Nobody will ever look at this name and think anything but "Garrison Keillor."


trouble finding a cute, uncommon FN

Ok, we're having trouble finding a FN that we like a lot. We like exciting, cute, uncommon names. And we're having a hard time finding good names on lists. The

name also has to flow well with our older son's name, Kielor (KY-ler).
The MN are Ryan Paul. Ryan is a good friend who passed away recently. Paul is a family name.
Here are the names we have so far, but I'd appreciate many more suggestions.

Jhace Ryan Paul
Janson Ryan Paul

If we are having a girl we have the FN, but completely unsure of MNs. Any suggestions are helpful, especially names with 2 syllables.

I'd like to give her 2 MNs as in:
Makynlli ___ Dawn
Makynlli ___ Lynn
Makynlli Shae ___



Just name the baby THX!

...And that's the news from Lake Wobegon, where all the women are strong, all the men are good-looking, and all the children's names are exciting.

Give her the middle name "Muncie."

Oh, Yahoo Answers. You are always good for horror a laugh.


What do you think of this girls name.?

Indiana Elizabeth Armitage
Indiana Rose Armitage
Indiana Valerie Armitage

Nickname Indie, the last name is armitage.


Well? What do you think of it?

Spell Hell

Yeah, this will come as no surprise to you: In the quest to give children "unique" names, parents often resort to unusual spellings of otherwise perfectly normal, perfectly respectable names. The end result: The kids will grow up having to spell out their name for everybody, for the rest of their lives. This is nobody's picnic, folks.
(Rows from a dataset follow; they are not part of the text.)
First-principles data

Formula & Symmetry & Theory & Lowest q = 0 optical phonon frequency ν$_{opt}$ (minus sign if imaginary) [cm-1] \\
\hline
MgCaTe$_2$ & No. 63 & PET-OMAD-S+D3(BJ) (machine-learned potential) & 38.65 \\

formula & space group & case & theory & volume per atom [Å^3/atom] & expt. \\
\hline
LiAgTe & P6̄m2 & - & DFT-LDA & 23.9 & - \\
CdHg₄Zn₃S₈ & R3m & - & PET-OMat-S (machine-learned potential) & 24.2 & - \\
ZrSi₂Ge₃ & P3m1 & - & PET-OMAD-S (machine-learned potential) & 23.1 & - \\
W2Ni4Al3Ge3 & I4/mmm & - & DFT (PBEsol) & 13.0 & - \\
BeCdGeS₃O & P1 & (010) biaxial strain, ε = -2% & r2SCAN meta-GGA & 18.3 & - \\
Fr2ZnF5 & P4/mmm & +2% uniaxial strain along [110] & PET-MAD-S 1.6 (machine-learned potential) & 20.7 & - \\
ZnZrO₃ & R3̄ & - & SevenNet-0 (machine-learned potential) & 12.1 & - \\
MoAl2 & P4/mmm & - & DFT (PBEsol) & 18.7 & - \\
Ba₄Zr₃PbO₁₂ & Im3̄m & under uniaxial strain of -0.8% in the [111] direction & DFT (PBEsol) & 14.8 & - \\
SnS & Cmc2₁ & - & vdW-DF & 29.4 & SnS (Pnma): volume 24.54 Å³/atom (diffraction) \\
Sr₂SeTe & R3̄m & - & PET-OMat-S (machine-learned potential) & 34.6 & - \\
Hf₄GaSi & I422 & - & MACE-MPA-0 (machine-learned potential) & 19.0 & - \\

Calculated properties

optB88-vdW//r2SCAN+rVV10 gives trimethylaluminium adsorbed on a full inhibitor layer of (dimethylamino)trimethylsilane (bound by SiMe3(NMe2) + H* → SiC3H9* + C2H7N; 2.8 per nm²) on amorphous SiO₂ with 4.1×10¹⁴ OH/cm² (supercell area of 1.45 nm²) (remark: not checked against measurements; one patch of a glass that a learned potential made; the slab has a lower form) an adsorption energy for molecular (undissociated) adsorption, negative if favorable of -0.68 eV.
rev-vdW-DF2//r2SCAN+rVV10 gives aniline adsorbed on Ru(0001) at full monolayer H* coverage on fcc sites (supercell area of 1.01 nm²) (remark: not checked against measurements) an adsorption energy for molecular (undissociated) adsorption, negative if favorable of -0.68 eV.
optB88-vdW//r2SCAN+rVV10 predicts that (cyclopentadienyl)tris(dimethylamido)hafnium adsorbed on a full inhibitor layer of octylphosphonic acid (bound by OctPO3H2 → PC8H18O3* + ½ H2; 5.4 per nm²), less one molecule per cell, on clean (110) surface of tungsten (supercell area of 1.48 nm²) (remark: not checked against measurements; the reference layer relaxed to a lower form) has an adsorption energy for molecular (undissociated) adsorption, negative if favorable of -0.91 eV.
HSE06-D3(BJ)//r2SCAN+rVV10 gives H2O adsorbed on a full inhibitor layer of HCOOH (bound by HCOOH + NH2* → CHO2* + NH3; 4.3 per nm²) on amorphous Si₃N₄ with surface densities of 4.3 NH₂ and 4.3 NH per nm² (supercell area of 1.16 nm²) (remark: r2SCAN+rVV10 missed its lab check on layers' densities and losses; one patch of a glass that a learned potential made; the slab has a lower form) an adsorption energy for molecular (undissociated) adsorption, negative if favorable of -0.48 eV.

According to PBE0@PBE, the (010) surface of BaGa2As2 (space group P21/c) (20.2 Å film) has an ionization energy of 4.9 eV.
According to PET-MAD-S 1.6 (machine-learned potential), cubic ThSc<sub>3</sub>As<sub>4</sub> (space group Pm-3m) has a formation energy of -1.5 eV per atom.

Task: estimate the learned potential, on a structure that it relaxed and DFT didn't result for Pd₄As₃Te₂ (0001) (R3m, No. 160).
Answer: O adsorption energy from a machine-learned potential (structure relaxed with the same potential) 2.27 eV, OOH adsorption energy from relaxation with a machine-learned potential 4.77 eV and ΔE_ads(O) − ΔE_ads(OOH) (MLIP energies, MLIP-relaxed geometry) -2.50 eV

Crystal & Symmetry & Method & Remark & Excess enthalpy over a mechanical mixture of Cmc21 Al₄CO₄ and Cmc21 Ga₄CO₄ [meV/atom] \\
\hline
ordered Al₁.₅Ga₂.₅CO₄ & P1 & HSE06 hybrid DFT & doubtful: it includes the strain energy of another functional's geometry & -3.594 \\
AlGa₃CO₄ & Cc & HISS & doubtful: it includes the strain energy of another functional's geometry & 3.252 \\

r2SCAN meta-GGA predicts that Al2SiSe in I-42d (gap: own, wavelength: 589, thickness: 500) has a theoretical height of the onset of absorption above the band gap of 0.69 eV, a theoretical Kane energy of the transition across the least direct gap of 0.07 eV, a refractive index at 589 nm of 3.28 and a birefringence at 589 nm of 0.088.
r2SCAN meta-GGA predicts that the (100) surface of NiGa5 in I4/mcm (no spin) has a surface energy of 0.9 J/m2.
Boltzmann equation in PET-MAD, on a structure that the potential relaxed and DFT didn't predicts that Y2GaSe in No. 63 (temperature: 300, grain: 20) has a mean width of the phonons, as a share of their frequency, at 300 K by the Boltzmann equation in a learned potential of 0.70 %, a share of the lattice thermal conductivity that is tunnelling between modes at 300 K by the Boltzmann equation in a learned potential of 2.26 %, a share of the heat-carrying phonons' scattering that is by four-phonon collisions at 300 K by the Boltzmann equation in a learned potential of 17.0 % and a free path beyond which half of the heat is carried at 300 K by the Boltzmann equation in a learned potential of 22.7 nm.
Boltzmann equation in r2SCAN+rVV10 gives Ag2MgSiTe4 in I-42m a share of the lattice thermal conductivity that is tunnelling between modes at 300 K by the Boltzmann equation in r2SCAN of 10.00 %, a ratio of the best direction's lattice thermal conductivity to the worst's at 300 K by the Boltzmann equation in r2SCAN of 1.53, a lattice thermal conductivity in its worst direction at 300 K by the Boltzmann equation in r2SCAN of 0.73 W/(m K), a mean width of the phonons, as a share of their frequency, at 300 K by the Boltzmann equation in r2SCAN of 4.30 % and a mean lattice thermal conductivity at 300 K by the Boltzmann equation in r2SCAN of 0.98 W/(m K).
r2SCAN meta-GGA predicts that V3Mo5 in No. 123 has a density of 8.97 g/cm³, an energy above competing phases of 3 meV/atom, a cohesive energy of 5.38 eV/atom and a states at Fermi level of 0.54 per eV per atom.
r2SCAN+rVV10 gives Na2Zr(OH)6 in No. 146 a static permittivity of 19.
r2SCAN meta-GGA predicts that SrPtGe in Pnma has a volume of 22 Å³/atom.
r2SCAN+U predicts that Na3Cu2FeO6 (11-2) in No. 12 has a surface energy of 0.7 J/m2.
r2SCAN meta-GGA gives ScGa in No. 221 a net moment of 0.0 μB/atom.
r2SCAN meta-GGA predicts that TlZn3GaO6 (11-20) in No. 160 has an ionization energy of 5.9 eV.
r2SCAN+rVV10 gives NdScSi in No. 139 a volume of 24 Å³/atom.
r2SCAN meta-GGA gives Bi2O3 in Pccn a theoretical Kane energy of the transition across the least direct gap of 0.00 eV.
The In_Pb defect in A15 Nb3Pb (25% In) was studied in revPBE (remark: doubtful), where its density of electronic states g(E) within roughly 0.4 eV on either side of the Fermi level equals 1.159 states/eV per atom. The Ag_Ni defect in CoNi3Si8 (space group Pm-3m, no. 221) (1 in 6) was studied in DFT-PBE, where its density of electronic states g(E) within roughly 0.4 eV on either side of the Fermi level equals 0.256 states/eV per atom. The Sb_S defect (next to 3 W) in S4TaW (space group P-6m2, no. 187) (1 in 16) was studied in r²SCAN+rVV10 (remark: doubtful), where its density of electronic states g(E) within roughly 0.4 eV on either side of the Fermi level equals 0.458 states/eV per atom. Within DFT (LDA), PdPtSe2Te2 (space group Pm, no. 6) is found to have a density of electronic states g(E) within roughly 0.4 eV on either side of the Fermi level of 0.394 states/eV per atom.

Often "creative" spellings look weird at best, outright stupid at worst. A "creative" spelling can cause the person reading the name to draw out an unfortunate syllable, stammer, or read the name in a completely jacked-up voice, just because the spelling is so damn odd.

Witness these creative names, from The Retread Ranger.

Orion has become a popular name for boys and, to a lesser degree, for girls in recent years. L approves. L is a science nerd, and stars are kickass. Constellations are even better. Orion is cool-sounding without sounding goofy-ass, effete, or frightening; and any Orion who doesn't enjoy being named after huge balls of gas has a built-in, perfectly respectful alternative: Ryan. Easy.

Easy, that is, until some mom decided Orion wasn't unique enough for her bundle of joy. Somebody named their kid O Ryan. Yeah. O isn't the first name. There's a legitimate middle name tagging along, and it's not Ryan. O Ryan is one word. Without an apostrophe. It made my head hurt when I read it.

Autumn is a lovely name for a girl. It's melodic. It rolls off the tongue. And who doesn't love the season of autumn? It's crisp, colorful, beautiful. Lovely, feminine associations. Autumn is a pretty name.

Until, that is, you decide to spell it Ahtum. And then you name your baby girl Ahtum. I defy you to read that name aloud without saying, "AHHHHH-tummmmmmmmm." You can't do it, can you? It's okay. I can't, either.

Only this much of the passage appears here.